Friday, April 21, 2000

Ever hear of Operation Napkin? When John O’Sullivan mentioned it in a Canadian newspaper column recently, it sounded at first like a case for Inspector Clousseau. In fact, Big Brother is behind it for real. Police in Gloucester, England, are cracking down on “racist” remarks uttered by their fellow Britons by “going undercover,” posing as restaurant goers in order to eavesdrop on patrons out for a bite of Chinese or Indian cuisine. The presumption is that a monstrous evil lurks in the heart of the Englishman with a taste for duck sauce, and it is up to the state, backed by the long, strong arm of the police, to seek it out for punishment. One man has already been hauled in for “racially aggravated harassment,” while another narrowly escaped arrest for mimicking an Indian waiter. According to the Times of London, “Now Gloucester police are warning that they will be carrying out more covert operations in ethnic restaurants.”

Chilling effect anyone? Despite the preposterous name (did they really have to call it Operation Napkin?) and the irrepressibly spoofable nature of such “covert operations,” this police action is anything but funny in its grim reality. After all, the last police force to listen in on conversations in Europe was known as the Gestapo. Indeed, there is the faint but unmistakable sound of boot-heel clicking to be heard punctuating the words of Gloucester’s Chief Inspector Dean Walker: “Racist behavior is unacceptable. The constabulary is now taking a proactive stance in relation to racist offenses rather than waiting for people to report them to us.”

It seems that the “thought police,” once just a metaphor for the politically and coercively correct, are carrying actual guns these days, or at least billy clubs. Not only that, but they could turn up anywhere. No longer confined to campuses and environs, the thought police just might pop up on the other side of the pu-pu platter. Diner beware.

Of course, even only somewhat-enlightened citizens of the 21st century are unaccepting of what likely rates as “racist behavior” in Gloucester name-calling, taunting and other such rudenesses. (One hopes that ethnic humor hasn’t made it to the police blotter as well.) But is boorishness a criminal offense?

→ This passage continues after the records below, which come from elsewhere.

Calculated properties

compound & symmetry & case & functional & remark & result & observed \\
\hline
LuNaO$_{2}$ & R-3m, #166 & - & G0W0 with the Bethe-Salpeter equation (from r²SCAN) & - & calculated optical gap by G0W0 and the Bethe-Salpeter equation 5.92 eV; energy of the lowest direct exciton by G0W0 and the Bethe-Salpeter equation 5.92 eV; calculated binding energy of the exciton that the optical gap counts 0.52 eV & - \\
ScMgNi & P-62m & (11-20) surface, no spin & r2SCAN meta-GGA & - & surface energy 1.18 J/m² & - \\
CaGa$_{4}$O$_{7}$ & C2/c, #15 & - & a search for surface states (r²SCAN) & may differ on a face or cut of like energy & calculated reach of empty surface states into the gap 0.00 eV; calculated reach of filled surface states into the gap 0.46 eV; calculated part of the gap that surface states fill 0.46 eV & - \\
Al$_{2}$GeTe & P-4m2, #115 & - & the study of doping limits (r²SCAN, against HSE06's band edges) & - & p-type doping limit above the valence-band top 0.27 eV; n-type doping limit below the conduction-band bottom -0.33 eV & - \\
Heusler GaNi$_{2}$V(111) surface & - & no spin & r2SCAN meta-GGA & - & work function 4.84 eV & - \\
chalcopyrite BCuS$_{2}$ & - & - & derived from a search for surface states (r²SCAN) & - & share of the crystal's semilocal gap that the face keeps 81 % & - \\
AgGaHg$_{2}$S$_{4}$ & I-42m, #121 & - & a fit to the RPA's screening (on r²SCAN's bands) & - & inverse range of the screening 1.23 Å⁻¹ & - \\
Bi$_{2}$Ge$_{2}$Se$_{5}$ & P-3m1, #164 & - & HSE06 hybrid DFT & - & calculated least direct gap 0.95 eV; calculated band gap with spin-orbit coupling 0.54 eV & - \\
AgCuHgSiS4 & I-4 & - & r2SCAN meta-GGA & - & energy of formation -0.45 eV per atom & - \\
Mg4RhAg3 & P4/mmm & - & r2SCAN meta-GGA & - & surface energy of the lowest termination of the easiest face 0.64 J/m²; work function of the lowest termination of the easiest face 3.03 eV & - \\
AsRuTi & Ima2, #46 & - & r2SCAN meta-GGA & - & density 8.36 g/cm³; energy above competing phases 19 meV/atom; cohesive energy 5.40 eV/atom; states at Fermi level 0.50 per eV per atom & - \\
LuO$_{48}$Pb$_{16}$Sb$_{8}$Tm$_{7}$ & C2, #5 & - & r²SCANh & 4f levels left out & calculated band gap with spin-orbit coupling 3.75 eV & - \\
CdSnO$_{3}$ (cadmium metastannate) & Pnma, #62 & (010) surface & r2SCAN meta-GGA & - & surface energy 1.30 J/m² & - \\
Ba$_{2}$O$_{6}$TeZn(0001) surface & R-3m, #166 & - & r2SCAN meta-GGA & may be polar & surface energy 1.17 J/m² & - \\
Ba8HfTi7O24 & I4mm & - & r²SCAN+U & - & net moment 0.00 μB per atom & - \\
Hf$_{2}$N$_{3}$Y & P-3m1, #164 & dilute limit of Tc doping & r2SCAN meta-GGA & - & heat of solution of Tc 2.01 eV; heat of solution of Tc at saturation 2.14 eV; change of volume by one atom of Tc -3.1 Å³ & - \\
ordered Ta$_{0.5}$Nb$_{0.5}$O$_{2}$ & C2/m, #12 & - & HSEsol & - & calculated least direct gap 1.16 eV; calculated band gap with spin-orbit coupling 0.84 eV; density 7.08 g/cm³; energy above competing phases 59 meV/atom & - \\
LaScPt & P4/nmm & (100) surface & r²SCAN+rVV10 & - & surface energy 1.20 J/m² & - \\
RbC$_{3}$O$_{3}$ (rubidium rhodizonate) & C2/m, #12 & - & r2SCAN meta-GGA & - & volume 14.0 Å³ per atom & volume = 13.95 Å³/atom (223 K, diffraction) \\
B$_{24}$IrTi$_{11}$ & R-3m, #166 & - & r2SCAN meta-GGA & - & energy of formation -0.97 eV per atom & - \\
Al$_{5}$Cu$_{5}$Sr$_{2}$ & Amm2, #38 & - & r2SCAN meta-GGA & - & spin polarisation of the current, negative for the minority spin 0.00 %; lowest plasma frequency of any direction 3.16 eV; highest plasma frequency of any direction 3.47 eV; resistivity times mean free path 23.5 10⁻¹⁶ Ω m²; resistivity times mean free path, along the best axis 21.8 10⁻¹⁶ Ω m²; resistivity times mean free path, along the worst axis 25.8 10⁻¹⁶ Ω m² & - \\
Hf$_{4}$N$_{4}$Ta & I4/m, #87 & nitrogen self-interstitial (N$_{\mathrm{i}}$) & r2SCAN meta-GGA & - & binding energy of one added N atom 2.59 eV; volume that one added N atom takes up 1.2 Å³; change of the cell's net moment with one N atom added 0.00 μB & - \\
As$_{2}$Se$_{2}$Te & P2$_{1}$/c, #14 & - & r2SCAN meta-GGA & - & density 4.88 g/cm³; energy above competing phases -3 meV/atom; cohesive energy 2.71 eV/atom & - \\
ZnBeGe2N4 & Pc & - & HSE06 hybrid DFT & - & calculated least direct gap 3.93 eV & - \\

At what point, if any, does such nonviolent behavior pose a threat that requires pre-emptive police action? If imitating an Indian accent almost got some bloke thrown into jail, it would seem that we, as Westerners, are on (or past) the brink of the most repressive thought and speech controls seen since the fall of the Soviet Union. Of course, some thoughts and speech are more repressed and more repressively punished by the state than others.

Consider a not altogether unrelated case closer to home, one that involves a dramatic example of what surely exceeds Operation Napkin’s definition of restaurant-style racism and the punitive powers of the state. The Washington Times recently reported that a 22-year-old man named Brian Swetnam, having pleaded guilty to federal hate-crime conspiracy charges for his role in a 1997 cross burning at a Maryland high school, was sentenced to 10 years in prison without parole. This is how the paper summed up the case:

“Federal prosecutors said Swetnam and three other men were angry about an assault on a white student at the school. They discussed ways to threaten black students, including hiring a killer. In the end, they opted for a cross-burning…” As noted by Peter Brimelow, writing on, an on-line magazine, a sentence of 10 years without parole for a crime committed by a teenager in which no one was hurt surely qualifies as something close to draconian, far exceeding sentences often meted out for violent crimes.

One wonders what sentence Swetnam might have drawn had he chosen instead to burn an American flag. Or, for that matter, had he affixed a lump of dried elephant dung to the breast of a Virgin Mary. In the Western world today only certain symbols are sacred, only certain groups are protected, and only certain language is proscribed. And woe to those who cross the line or, in Monty Python land, go to the wrong restaurant. It’s neither necessary nor desirable to defend the animosities and ill will that exist among men in order to question the state’s increasingly intrusive and dictatorial role in combating them a role that is, alas, also increasingly applauded. Do people live in freedom under such a state? Or have they bargained some measure of freedom away for something else?

In a penetrating new book, “After Liberalism,” Paul Edward Gottfried argues that Westerners “have given away what they value less, the responsibility for self-government for themselves and their polity, in return for what they value more, sexual and expressive freedoms of a certain kind and the apparent guarantee of entitlements.” As one looks around the Western world, it’s hard to argue.